[Sam and Dean] both have their stories. But I always say that it’s about them coming together, because the story is really not about one or the other; it’s about the bond between them. It’s about this connection of the two of them. The two of them being one unit is for us really what the story is about.

And people online, they get furious – alternately furious and upset – or they throw their arms up because they think we’re focusing on one brother or the other, and some people are Sam fans, and some people are Dean fans.  And in my mind, anyway, you know, they’re both on completely equal footing because the story is about the two of them being intertwined.

Eric Kripke interview with the Chicago Tribune in 2009. Still 100% true in 2016. (X)

Eric Kripke Interview with the Chicago Tribune (August 26, 2009)

When we started out, we were going to make a horror movie every week.
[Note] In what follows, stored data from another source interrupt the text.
formula & space group & case & theory & remark & result \\
\hline
SrIn2Al2O7 & R32, No. 155 & - & ML-r²SCAN & without LO-TO splitting & top zone-centre optical mode 880 cm⁻¹ \\
Be4AlC2N & P3m1, No. 156 & O on the N site (ON) & ML-r2SCAN with HSE06 band edges & further charges may be stable & (+1/0) charge transition level above the VBM 2.2 eV \\
Cs2TaNiAs2 & P-4m2, No. 115 & - & ML-r2SCAN+rVV10 & - & estimated E_gap 0.0 eV \\
Cu2CdGeTe3S & Cm, No. 8 & - & ML-r²SCAN & without LO-TO splitting & top zone-centre optical mode 316 cm⁻¹ \\
Ca8CeHf3Ta16O39 & P-1, No. 2 & - & ML-r²SCAN & - & static dielectric constant ε_0 15 \\
W2Sb2O11 & R32 & (10-11) surface & ML-r²SCAN & - & ionization potential (IP) 8.1 eV \\
Rh2FeGe & Fm-3m & Rh and Fe on each other's sites, charge: 0 & ML-r²SCAN & - & E_f (close antisite pair) 0.5 eV \\
ZrNiIr(101) slab & Imma, No. 74 & - & ML-r²SCAN & - & vacuum work function 3.4 eV \\
Hf3Bi on Al2O3, interfacial oxygen 7 nm⁻² & - & - & ML-r²SCAN & a learned potential made the glass; this method failed a lab check & eWF 3.7 eV \\
P-3m1 HfTe2(0001) on Ia-3 Lu2O3(110) & - & - & ML-r2SCAN+rVV10 with HSE06 band edges & this method failed a lab check & E_c − E_F at the interface 4.1 eV \\
amorphous arsenic-selenium-sulfur (19 at.% As, 39 at.% Se and 42 at.% S) & - & - & ML-r2SCAN+rVV10 & a learned potential made the glass & formation energy E_f 0.0 eV atom⁻¹ \\
AlSb (100) [F-43m] covered by Ga3PO7 (11-20) [R3m] & - & - & ML-r2SCAN+rVV10 with HSE06 band edges & - & VBO (Ga3PO7 − AlSb) -3.8 eV \\
a-Zn21.2Ge8.3In7.5Sn4.6O58.3 & - & - & ML-r2SCAN+rVV10 & a learned potential made the glass & elastic modulus 96 GPa \\
Ga4GeO8 (001) [C2/m] covered by MoTe2 (0001) [P63/mmc] & - & - & ML-r2SCAN+rVV10 & this method failed a lab check & ideal work of separation 0.3 J/m^2 \\
YAl3N4 & P-43m & Mg on Y's site & ML-DD-RSH-CAM & further charges may be stable & (0/-1) charge transition level above the VBM 1.5 eV \\
Tl3InCu4Ni4Sb4 & P1, No. 1 & - & ML-r²SCAN & - & bulk modulus B_0 80 GPa \\
Ti2NiAu(110) slab & Fm-3m, No. 225 & - & an ML model of the study of adsorption in HSE06+D4 (starting from r2SCAN's structures) & - & ΔE_ads(CO) at the HSE06-D4 level -2.7 eV \\
AgSc2IrO8 & P4/mmm, No. 123 & - & ML-r²SCAN & - & bulk modulus B_0 169 GPa \\
Tl2Pb2Se3 & P-421c & - & ML-HSE06 & - & estimated E_gap 0.9 eV \\
LiZnHClOF & P-1 & - & ML-HSE06 & - & electronic part of the relative permittivity (ε_el) 2.4 \\
BiMg2S3F & R-3, No. 148 & - & ML-r2SCAN+rVV10 & - & estimated E_gap 2.1 eV \\
RbLi2Te(01-12) slab & R3m, No. 160 & - & ML-r2SCAN+rVV10 & - & surface formation energy 0.3 J/m^2 \\
CaY2Se4 & R-3m & (01-15) surface & ML-r2SCAN+rVV10 & - & ionization potential (IP) 5.5 eV \\
Pd (001) on ZnO (11−20) & - & - & ML-r2SCAN+rVV10 with HSE06 band edges & - & E_c − E_F at the interface 0.5 eV \\
Gd2CBr(211) slab & I-43m, No. 217 & - & an ML model of the study of adsorption in HSE06 (starting from r2SCAN's structures) & - & HSE06 ΔE_ads(H) -1.0 eV \\
ScOS & P-3m1 & - & ML-HSE06 & - & estimated E_gap 1.9 eV \\
1L-GeSe in contact with IrTe2 & - & - & ML-r2SCAN+rVV10 & - & rigid work of separation 0.4 J/m^2 \\
Cd3Se2S & Cc, No. 9 & F on the S site (FS) & ML-r2SCAN+rVV10 with HSE06 band edges & further charges may be stable & (0/-1) charge transition level above the VBM 1.8 eV \\
YAl2 & P6/mmm, No. 191 & Al_Y–Y_Al double antisite, charge: 0 & ML-r²SCAN & - & E_f (close antisite pair) 3.9 eV \\
Dy2O3/GaN gate stack & - & - & ML-r2SCAN with hybrid band edges & a learned potential made the glass; this method failed a lab check; 4f levels left out & CBO (Dy2O3 − GaN) 1.2 eV \\
β-Al0.5In0.5GaO3–β-AlIn0.25Ga0.75O3 heterointerface on a (010) β-AlIn0.25Ga0.75O3 substrate & - & - & an ML model of a dielectric-dependent hybrid + SOC & this method failed a lab check & VBO (β-Al0.5In0.5GaO3 − β-AlIn0.25Ga0.75O3) 0.3 eV \\
amorphous indium-lanthanum-selenium (31 at.% In, 14 at.% La and 55 at.% Se) & - & - & ML-r2SCAN+rVV10 & a learned potential made the glass & elastic modulus 40 GPa \\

It was about the monsters, and it was about Hook Man and Bloody Mary and the urban legends and the boys… honestly, in the beginning, Sam and Dean were an engine to get us in and out of different horror movies every week. Because that’s when “The Ring” was burning up the box office, and so we were really setting out to bring the horror movie esthetic to television.

I would say right around Episode 4 or 5 [of Season 1, executive producer/director] Bob Singer and I were watching the episodes, and we just started saying, “God, those two guys and their chemistry is so much more interesting than the horror movies we’re showing.”

And then we started re-breaking story for that.  And if you look at Season 1, the first half, almost it’s a little repetitive, but it really picks up and catches on right around about, I think, episode seven or eight, when they go home for the first time. That’s when we started realizing that we should play to the strengths of what’s in front of us, which is these two amazing actors who have this unbelievable chemistry. And sure enough, now that’s really, more than anything, that’s what the show’s about.